On Saturday April 17, 2010 the Company became aware that a group opposed to the project had filed an injunction, based on an earlier filing, with the Tribunal Contencioso Administrativo and was awarded a period of three business days for the parties to present written arguments to the Tribunal. During this period no work can be done in the mining or tailings area at the site. The Company will file arguments with the Tribunal Contencioso to lift the injunction. Legal counsel in Costa Rica has advised that the filing has no merit for several reasons including the fact that the SALA IV has already ruled on the items that have been put forward to the Tribunal Contencioso. In Costa Rica there is a legal principle in effect called "Cosa Juzgada" that once the Supreme Court has ruled on a case that no lower courts will rule again on same matters. The Company anticipates that this will have no impact on development at the site.

The Company was well advanced with construction activity at the mine site when activity was suspended in October of 2008. Since that date, the Company has continued to receive components required for the processing plant such as screens, pumps, agitators and the main project electrical transformers. The mill pedestals are in place and the SAG and ball mill are ready to be mounted when construction recommences.

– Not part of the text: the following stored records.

formula & symmetry & system & experiment & theory & remark & result \\
\hline
lanthanum orthovanadate & Pban & - & LaVO4 (P21/c): highest zone-centre phonon = 882 cm⁻¹ (single crystal, polarized Raman) & PET-OMAD-S (machine-learned potential) & without LO-TO splitting & highest optical phonon frequency at Γ 790 cm^-1 \\
Al1 Mn3 Sn2 & Cmmm & - & - & HSE & not the ground state & lowest ω$_{opt}$(Γ) (< 0 if imaginary) 64.73 cm^-1 \\
O9 Sr3 W2 & R$\bar{3}$m & - & - & HSE & - & formation energy from the elements -2.68 eV/atom \\
Cd2 Rb2 S4 Sr1 & C2/m & +2% biaxial strain in the (001) plane, other dimensions held & - & r²SCAN & - & mean nearest-neighbour (NN) spacing 2.800 Å; shortest Rb nearest-neighbour distance 3.529 Å; maximum distance from Rb to its first-shell neighbors 4.352 Å \\
C4 Hf1 Ta1 V2 & Cmmm & - & - & DFT-LDA & - & average DOS within approximately ±0.2 eV of the Fermi level 0.497 states/eV per atom \\
C2 Ge1 Si1 & P$\bar{4}$m2 & - & - & evGW0@PBEsol & - & theoretical E$_{gap}$ 2.30 eV \\
F6 Ni1 Sc1 & R$\bar{3}$ & - & - & HSE & - & maximum site-projected spin moment 2.385 μB \\
Cd2 Mg2 Se1 Te3 & R3m & - & - & PET-OMAD-S (machine-learned potential) & - & c$_{44}$ 9.30 GPa; Poisson's ratio (Voigt–Reuss–Hill average) 0.369; speed of sound (longitudinal, polycrystalline) 3.392 km/s; shear sound speed (polycrystalline) 1.547 km/s; θ$_{D}$ from the mean sound velocity 163.2 K \\
KInO2 & P63/mmc & +1% biaxial strain in the (11-20) plane & - & N12 & - & cell volume per atom 14.5 Å3/atom \\
Mg4 S5 Zn1 & R3m & - & - & SevenNet-l3i5 (machine-learned potential) & - & formation energy from the elements -1.29 eV/atom \\
Cd1 S3 Sr2 & Immm & - & - & GGA-PBEsol & - & electron effective mass 0.25 mₑ \\
tripotassium phosphide & P6$_{3}$/mmc & - & - & PET-OMAD-S (machine-learned potential) & without LO-TO splitting & highest optical phonon frequency at Γ 167 cm^-1 \\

Formula & Symmetry & Case & Functional & Remark & Result \\
\hline
ClOTl & Pmmn & - & HSE06 with spin-orbit coupling & - & ΔE$_g$ (smallest vertical gap minus band gap, HSE06 with SOC) 0.31 eV; spin–orbit lowering of the HSE06 gap E$_g$ 0.00 eV \\
Ga3Al2SbAs4 & Cm & - & r2SCAN & - & crystallographic density D$_x$ 4.75 g/cm3; energy above the convex hull of competing phases 19 meV atom⁻¹; cohesive energy E$_c$ 3.43 eV/atom \\
layered CrLiO$_2$ & R$\bar{3}$m & - & a learned potential, quasi-harmonic to first order, on a structure that the potential relaxed and DFT didn't & - & average linear thermal expansion coefficient at room temperature (machine-learning potential) 12.7 10⁻⁶/K; thermodynamic Grüneisen parameter at room temperature computed with a machine-learned interatomic potential 1.43; thermal pressure coefficient at room temperature from a machine-learning potential 5.01 MPa/K; a-axis CTE at room temperature (MLIP) 9.2 10⁻⁶/K; linear thermal expansion coefficient along the b axis at room temperature from a machine-learned potential 9.2 10⁻⁶/K; α$_c$ (300 K, MLIP) 19.7 10⁻⁶/K \\
ThBeGe (thorium beryllium germanide) & P6$_3$/mmc & wavelength: 633, thickness: 10 & r2SCAN+rVV10, for the best-conducting or the mean polarisation & - & lowest plasmon energy for the most conductive or the average polarisation 15.70 eV \\
B$_3$LiNa$_2$O$_6$ & C2/c & - & r2SCAN & - & net spin moment 0.00 μB/atom \\
La3Ir4Zn4 & I-43m & - & PBE & - & net spin moment 0.00 μB/atom \\
Ba$_2$HfSnO$_6$ (barium hafnium tin oxide) & Fm$\bar{3}$m & - & PBEsol & - & ΔH$_f$ -2.88 eV/atom \\
TaCrH3 & P4/nmm & - & r2SCAN & - & ΔH$_f$ -0.05 eV/atom \\
CaMg$_2$Pd intermetallic & Cmcm & - & r2SCAN & - & crystallographic density D$_x$ 3.51 g/cm3; energy above the convex hull of competing phases -9 meV atom⁻¹; cohesive energy E$_c$ 2.88 eV/atom; density of states at the Fermi level 0.56 per eV per atom \\
Zr$_2$TcIr intermetallic & Fm$\bar{3}$m & - & r2SCAN & - & ΔH$_f$ -0.79 eV/atom \\
La$_4$O$_4$PoSe & P4/mmm & temperature: 300 & Boltzmann equation in PBEsol & - & average lattice thermal conductivity at room temperature from the Boltzmann transport equation (PBEsol) 4.79 W m⁻¹ K⁻¹ \\
CKN & R3m & - & HSE06 & - & optical dielectric constant 2.18; frequency of the lowest Γ-point optical mode 83 cm⁻¹; highest phonon frequency at Γ with the non-analytical term correction 2179 cm⁻¹ \\
HgBr (mercury bromide) & I4/mmm & start: r²SCAN & G0W0@r2SCAN & - & minimum direct gap from r²SCAN-based G₀W₀ 3.89 eV; minimum direct gap minus fundamental gap from G0W0 on top of r2SCAN 0.60 eV \\
GeOS & Cmc2$_1$ & - & r2SCAN+rVV10 & - & net spin moment 0.00 μB/atom \\
MgGaAl & Pnma & wavelength: 633, thickness: 10 & PBE, from the optical spectrum & - & intraband plasma frequency 5.46 eV \\
BaSm$_2$NiO$_5$ (barium samarium nickel oxide) & Immm & - & r2SCAN+U & 4f moments left out & net spin moment 0.00 μB/atom \\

The Company will continue working with BNP Paribas, which has been providing structuring advice as lead arranger for the financing of the Crucitas project, with the objective of securing project financing as soon as possible.


Costa Ricans to March Against Gold Mine Exploitation

http://www.insidecostarica.com

19 April 2010

Environment advocates have called for a march next Thursday in San José to reject the Constitutional Court ruling last Friday that gives the green light for exploitation of gold mines in northern Costa Rica.

Although the work on the project is temporarily on hold after environmentalists filed an action with theTribunal Contencioso Administrativo, effectively halting the Crucitas open pit mining project to at least Wednesday.

Luis Diego Marón of the Preserve Planet Association called the decision irresponsible and cautions that the mine will pollute waters, affect the yellow almond trees and the green lapa, a bird in danger of extinction.

With the exploitation of the opencast deposit in Las Crucitas located 3 miles from the border with Nicaragua, the management expects to extract 700 000 ounces of gold in ten years valued in about us$800 million dollars.

Costa Rican president, Oscar Arias, on Friday expressed his pleasure for the court resolution and said the sentences have to be complied with.

However the President of the Costa Rican Federation for the Preservation of the Environment Heidy Murillo warned that the legal fight still remain.

Murillo announced a demonstration for April 22 in San Jose against the court's decision that favors the Infinito companies whith headquarters in Canada. Members of environmental organizations, political leaders and locals affected by irrational exploitation of their natural resources will join the march next Thursday.